While the stock market has done well since March of 2009, a well-balanced portfolio needs an allocation to bonds or fixed income, especially for investors at or nearing retirement. With our economy inching forward, interest rates may increase sooner rather than later, making it a perfect time to present some websites where you can find information on bonds.
FINRA (Financial Industry Regulatory Authority) is the largest independent regulator of securities firms in the United States. The Bond section of the FINRA website, found on the Investors page under Market Data, includes general bond market information such as news, benchmark yields, and corporate bond market activity. Additionally, the bond page provides performance and descriptive data on U.S. Treasury, agency, corporate and municipal bonds; credit rating information from major rating agencies; and price information with real-time transaction prices for corporate and agency bonds, and municipal bonds, as well as end-of-day prices for U.S. Treasury bonds.
Users can search for various types of bonds by issuer, symbol or CUSIP. The results are displayed along with coupon payment, maturity, ratings and last sale price. After you find a bond, clicking on the symbol will bring up a bevy of additional classification data.
An advanced bond search function operates as a bond screener. Users can input debt or asset class (Treasury, corporate, municipal or securitized products), issuer or bond type, coupon and interest, maturity date and ratings and credit; they can also select whether the bond includes or excludes options.
Yahoo! Finance Bonds Center
The Yahoo! Finance Bonds Center lists the current U.S. Treasury bond rates on the main page along with a market summary and top news. Bond market news is provided by Briefing.com and includes news on the Fed and interest rates. Composite bond rates are given for municipal and corporate bonds across all credit ratings.
A bond screener allows you to select a type of bond to search for: Treasury, Treasury zero-coupon, corporate or municipal (by state). In addition, there are seven data points for narrowing down a search, where you select the minimum and maximum values.
The bond lookup tool allows you to search for a bond by its name. If you are unsure of the name, typing in the issuer will provide bonds that are issued by that particular entity. Data on the bond is provided by ValuBond and includes price, coupon rate, maturity date, yield-to-maturity, current yield, Fitch rating and callability.
Yahoo! Finance’s useful Education Center includes a section on bonds. Basic learning tools describe what bonds are, what you can expect from a change in interest rates and the risk versus reward aspects of investing in bonds. For more advanced bond education, articles on bond laddering and global bonds are also available.

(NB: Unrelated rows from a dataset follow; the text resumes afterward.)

O 1.577 6.163 9.376
O 0.103 8.245 9.544
O 7.147 5.933 9.604
O 5.542 8.256 9.729
O 7.81 3.316 9.753
O 2.796 8.62 9.753
O 7.811 9.973 9.837
O 10.06 1.504 10.079
O 4.456 3.111 10.123
Si 1.504 7.64 10.062
O 2.066 2.104 10.364
Si 6.274 6.99 10.5
Si 8.927 2.554 10.716
Si 3.294 2.733 11.235
O 7.426 7.805 11.342
O 5.242 6.189 11.399
Si 7.526 9.456 11.386
O 7.88 1.582 11.522
O 9.583 3.692 11.613
O 1.411 7.38 11.616
O 6.085 10.156 11.801
O 4.204 1.649 12.137
O 2.779 3.857 12.246
Ta 6.189 1.6 12.367
O 8.572 9.692 12.588
Nd 8.752 5.334 12.827
O 6.653 3.458 12.898
Nd 3.758 5.942 13
Si 1.075 7.981 13.113
O 0.53 9.491 13.232
O 10.489 6.891 13.606
O 2.615 7.997 13.639
Nd 4.346 9.604 13.77
Si 9.591 10.057 13.846
O 5.516 7.723 13.854
O 6.214 0.937 14.046
O 9.718 1.107 14.171
O 4.523 4.097 14.251
Si 6.124 4.068 14.35
O 6.642 5.585 14.478
Nd 2.709 2.75 14.841
O 9.24 4.615 14.788
O 3.891 0.843 15.128
O 9.239 9.197 15.208
O 3.815 6.505 15.446
O 6.719 3.131 15.509
Ta 5.8 7.105 15.628
Nd 9.103 2.501 15.859
Nd 9.828 6.65 15.856
Hf 5.619 1.474 16.077
O 7.542 7.607 16.122
O 0.984 2.902 16.242
O 1.522 5.596 16.188
O 1.351 8.137 16.213
O 5.059 8.825 16.166
Si 2.475 6.893 16.299
O 7.543 0.652 16.453
O 4.221 2.915 16.644
Hf 8.219 9.396 17.035
O 5.728 5.939 17.505
O 9.988 0.03 17.723
O 3.154 7.464 17.698
O 5.395 0.501 17.799
O 9.964 5.398 17.819
Hf 0.938 4.012 17.879
O 9.577 8.051 18.01
Hf 0.997 9.161 18.036
O 2.759 10.229 18.003
O 9.58 2.826 18.177
Hf 4.837 4.054 18.168
Hf 4.565 9.16 18.197
O 6.544 2.96 18.318
O 2.868 4.771 18.255
O 6.661 8.576 18.445
O 1.349 2.459 19.185
Hf 9.92 1.315 19.328
Hf 6.166 1.407 19.436
Hf 9.918 6.55 19.405
Hf 6.251 6.78 19.376
O 1.204 7.753 19.424
Hf 2.833 1.196 19.49
O 4.325 2.551 19.515
Hf 2.862 6.417 19.471
O 4.483 7.815 19.716
O 8.039 0.545 19.789
O 1.02 0 19.906
O 1.008 5.293 19.936
O 4.737 5.322 19.913
O 8.026 5.903 19.862
O 4.567 10.486 19.986
O 2.81 1.309 21.577
O 6.306 1.306 21.575
O 9.809 1.304 21.575
O 2.802 6.557 21.571
O 6.309 6.555 21.573
O 9.811 6.554 21.573
O 2.807 4.031 21.766
O 6.309 4.029 21.767
O 9.809 4.026 21.762
O 2.809 9.283 21.767
O 6.308 9.279 21.765
O 9.809 9.278 21.764
Hf 1.057 5.149 22.055
Hf 4.558 5.147 22.054
Hf 8.06 5.146 22.055
Hf 1.059 10.399 22.058
Hf 4.559 10.4 22.059
Hf 8.059 10.397 22.057
Hf 2.808 2.563 23.159
Hf 6.308 2.561 23.158
Hf 9.809 2.562 23.157
Hf 2.807 7.811 23.155
Hf 6.308 7.812 23.155
Hf 9.809 7.811 23.156
O 1.059 1.271 23.53
O 4.559 1.272 23.532
O 8.058 1.27 23.527
O 1.058 6.52 23.529
O 4.554 6.521 23.522
O 8.06 6.52 23.525
O 1.056 3.713 23.584
O 4.558 3.713 23.584
O 8.06 3.712 23.585
O 1.057 8.962 23.585
O 4.559 8.962 23.584
O 8.057 8.961 23.584

A slab (Hf24Nd6O110Si24Ta2), relaxed in r2SCAN:
166
Lattice="10.5 0 0 0 10.5 0 0 0 30" pbc="T T F"
O 8.62 4.161 5.462
O 0.747 5.16 5.619
O 5.714 4.137 5.654
O 2.702 7.331 5.747
O 5.277 7.773 5.933
O 3.892 2.138 6.081
Si 7.195 4.681 6.132
O 7.341 6.293 6.071
Si 10.064 4.243 6.281
Si 2.022 5.938 6.336
O 3.81 9.864 6.259
O 3.202 4.806 6.37
Si 4.367 3.67 6.504
Si 3.845 8.242 6.501
O 0.061 2.708 6.63
O 7.486 8.92 6.719
Si 6.628 7.547 6.787
O 9.301 0.423 6.9
Si 3.911 0.792 7.039
O 9.757 8.275 7.633
Si 8.727 9.537 7.551
O 7.202 4.192 7.67
O 9.688 4.899 7.732
O 1.394 6.51 7.719
Si 9.943 1.676 7.754
O 2.667 0.768 8.05
O 5.21 1.019 8.035
O 4.679 3.568 8.094
O 3.847 7.892 8.105
O 6.277 7.185 8.354
Si 0.535 7.675 8.439
Si 8.517 4.153 8.589
O 8.979 2.593 8.706
O 1.433 8.998 8.683
O 0.371 0.977 8.886
Si 5.148 2.332 9.022
O 8.257 10.079 9.001
Si 1.675 0.043 9.087
Si 4.896 7.31 9.212
O 6.676 2.314 9.61
O 4.452 5.778 9.6
O 0.038 7.059 9.845
O 8.141 5.025 9.864
O 4.397 2.988 10.353
O 2.293 4.437 10.353
Si 3.905 4.576 10.538
O 4.758 8.197 10.535
O 2.211 0.163 10.625
Si 8.223 9.818 10.616
O 10.35 4.294 10.971
O 8.477 0.895 11.098
Si 7.313 2.1 11.075
O 9.418 8.914 11.236
Si 8.889 4.802 11.264
O 6.863 9.342 11.331
Si 10.174 7.431 11.39
Si 1.292 3.882 11.486
O 1.101 2.273 11.614
O 8.092 3.415 11.757
O 9.089 6.263 11.929
Si 5.638 8.415 11.905
Si 2.127 1.018 12.048
O 6.204 1.6 12.06
O 4.245 4.931 12.075
O 6.187 6.914 12.315
O 0.969 7.474 12.309
O 3.42 1.667 12.67
O 1.737 4.507 12.915
Nd 3.029 6.783 13.133
O 4.671 8.87 13.117
O 1.212 0.298 13.191
Nd 9.567 1.378 13.155
Nd 5.075 3.062 13.194
Si 6.436 6.431 13.88
O 10.039 3.349 14.11
O 6.831 4.865 14.066
O 7.589 2.103 14.335
O 7.679 7.425 14.295
O 9.412 10.2 14.655
Hf 1.247 4.006 14.822
O 5.081 6.73 14.755
O 2.276 8.056 15.112
O 2.397 5.64 15.224
O 5.13 1.818 15.361
Nd 1.111 10.053 15.438
Si 6.718 1.359 15.455
Hf 8.397 8.735 15.498
O 6.81 10.245 15.478
Nd 4.812 8.92 15.626
Nd 8.439 3.98 15.667
O 2.393 2.707 15.774
O 0.006 5.259 15.937
O 10.229 7.985 16.02
Ta 1.23 6.801 16.276
O 3.207 10.446 16.291
O 10.173 1.951 16.535
Hf 3.734 1.727 16.826
O 7.184 2.204 16.8
O 7.213 7.95 16.914
O 1.931 8.002 17.735
O 7.894 5.188 17.85
O 0.947 10.401 17.89
O 1.647 5.617 18.036
O 4.77 8.114 18.014
O 5.25 0.416 18.052
O 8.572 0.018 18.171
O 4.892 5.528 18.166
Ta 10.268 1.369 18.261
Hf 6.56 6.741 18.283
O 3.864 2.903 18.525
Hf 6.99 1.314 18.614
Hf 3.288 6.774 18.633
O 8.856 2.517 18.97
O 1.075 2.557 18.991
Hf 4.897 4.114 19.629
Hf 8.248 4.279 19.624
Hf 1.341 4.352 19.579
O 10.23 8.133 19.593
Hf 1.393 9.284 19.583
Hf 4.817 9.557 19.592
O 6.526 2.959 19.669
O 6.917 8.104 19.668
Hf 8.617 9.191 19.748
O 3.148 0.078 20.066
O 10.088 5.099 20.067
O 3.142 5.255 20.143
O 6.614 5.472 20.134
O 3.126 8.075 20.061
O 6.647 0.087 20.199
O 10.233 0.175 20.172
O 1.39 4.191 21.784
O 4.889 4.196 21.781
O 8.397 4.191 21.784
O 1.394 9.44 21.791
O 4.893 9.444 21.789
O 8.402 9.439 21.792
O 1.389 1.468 21.987
O 4.891 1.47 21.981
O 8.394 1.466 21.985
O 1.392 6.718 21.985
O 4.893 6.722 21.977
O 8.394 6.719 21.981
Hf 3.14 0.356 22.274
Hf 6.641 0.357 22.273
Hf 10.143 0.354 22.278
Hf 3.143 5.608 22.265
Hf 6.642 5.609 22.264
Hf 10.143 5.606 22.269
Hf 1.39 2.945 23.372
Hf 4.89 2.946 23.366
Hf 8.391 2.943 23.37
Hf 1.393 8.191 23.376
Hf 4.894 8.192 23.371
Hf 8.396 8.19 23.375
O 3.14 4.241 23.74
O 6.639 4.239 23.736
O 10.141 4.239 23.745
O 3.141 9.488 23.748
O 6.644 9.488 23.745
O 3.141 1.8 23.796
O 6.639 1.799 23.794
O 10.139 1.798 23.8
O 3.146 7.045 23.793
O 6.643 7.046 23.792
O 10.142 7.044 23.797
O 10.146 9.486 23.754

Relaxed structures from a DFT study of an O vacancy in amorphous In-Ga oxide (In:Ga = 1:5)

They can include metastable forms and reference structures, such as a clean host or a free molecule. Learned potentials proposed many of the starting structures, and made any amorphous part.

A periodic cell (Ga60In12O107, charge +2), relaxed in HSE06:
179
Lattice="12.9408 0 0 0 12.9408 0 0 0 12.9408" pbc="T T T"
Ga 4.47 10.835 0.113
O 9.627 12.319 0.093
In 12.147 8.208 0.174
O 4.277 12.65 0.175
Ga 6.148 5.426 0.25
O 5.963 8.464 0.39
Ga 10.068 1.183 0.464
O 5.763 2.012 0.496
O 2.967 2.269 0.546
Ga 7.858 8.246 0.458
O 8.279 1.758 0.579
O 8.391 9.967 0.631
O 7.554 4.34 0.828
O 1.042 8.44 0.951
O 0.254 3.362 1.191
O 0.049 6.076 1.161
O 11.759 0.535 1.343
O 11.743 10.693 1.284
In 2.61 0.409 1.398
Ga 5.625 0.365 1.366
O 10.57 2.729 1.409
Ga 9.439 4.187 1.37
O 10.498 8.179 1.358
O 7.073 12.166 1.382
Ga 1.935 6.789 1.49
Ga 2.025 3.446 1.641
O 2.857 5.095 1.649
Ga 7.034 2.738 1.804
O 8.094 6.996 1.759
O 1.431 11.743 1.787
O 5.551 6.137 1.926
O 4.572 10.354 1.933
Ga 5.009 8.449 2.031
In 2.187 9.829 1.96
In 9.866 10.029 2.122
Ga 12.236 2.132 2.203
O 10.475 5.455 2.193
Ga 12.598 12.089 2.212
O 3.266 8 2.309
O 1.036 1.261 2.727
O 4.31 0.205 2.779
Ga 4.34 4.962 2.811
Ga 9.76 7.143 2.797
O 5.402 3.432 2.899
Ga 12.263 5.835 2.894
O 6.622 1.191 2.951
O 8.478 3.286 3.001
Ga 6.949 6.769 3.223
O 9.58 11.729 3.243
Ga 7.829 12.565 3.214
O 1.262 6.589 3.445
O 2.315 3.352 3.504
O 6.111 8.386 3.546
Ga 4.842 11.432 3.472
O 9.112 8.812 3.687
O 11.394 7.217 3.835
O 1.13 9.621 3.794
Ga 5.181 1.927 4.045
O 11.426 2.186 3.98
O 6.602 11.381 4.012
O 12.318 11.794 4.006
Ga 9.583 2.224 4.181
O 12.793 4.574 4.189
O 8.623 6.177 4.208
Ga 1.901 1.672 4.351
Ga 1.747 4.954 4.413
O 3.562 5.452 4.405
Ga 1.723 8.044 4.53
O 8.639 0.723 4.632
O 6.165 5.761 4.617
O 3.586 10.844 4.554
In 7.484 4.205 4.655
In 7.494 9.624 4.821
Ga 0.979 11.21 4.817
Ga 10.646 11.464 4.887
O 3.712 1.504 5.131
O 1.661 12.904 5.215
Ga 12.291 3.179 5.308
Ga 11.704 8.198 5.31
O 6.223 2.724 5.411
O 3.333 8.248 5.388
O 9.189 3.43 5.525
In 4.634 6.702 5.616
O 1.047 2.543 5.829
O 11.502 9.971 5.751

Wall Street Journal Online
The Wall Street Journal Online’s bond section, found under Markets, is very robust. The main page lists the Treasury yields for each maturity length and provides recent price change. Current consumer money rates such as the prime rate, 30-year fixed mortgage rate, home-equity loan rate and 48-month new car loan rate are listed on the main page, along with their 52-week highs and lows. In addition, offerings of the major global government agencies are listed with their yields. Links to coupons and yields for guaranteed investment contracts, mortgage-backed securities, tax-exempt bonds, TIPS and Treasury STRIPS are all provided, as is a weekly snapshot of the key rates.
A bond calendar reports upcoming Treasury, municipal and corporate bond offerings. For municipal and corporate bonds, the website also provides the total offering amount, maturity and ratings from Moody’s and Standard & Poor’s (Fitch for municipal bonds).
Finally, WSJ Online offers a section on government data and the Federal Reserve. Links to Federal Reserve monetary data, Federal Reserve interest rates and a weekly snapshot of key interest rates are all available.
Morningstar.com’s Bond section has not been featured here before, but has improved over the recent years and is now worth mentioning. The best two features of the bond area are the bond strategies and insights and the ratings that Morningstar’s analysts provide.
The main Bond page includes the latest Bond Strategist column. There is a new article every week that gives a solid review of the bond markets. In addition, all bond articles are archived and a link to the archive is provided on the landing page.
Morningstar now provides its own credit ratings for individual companies, shown in the bonds tab of a company’s profile page.
The bonds tab of individual stocks shows the company’s current and historical capital structure. In addition, it lists the company’s current outstanding bonds along with maturity dates, amount, price, coupon rate and whether the bonds are optionable. Debt and coverage ratios are also provided at the bottom of the page.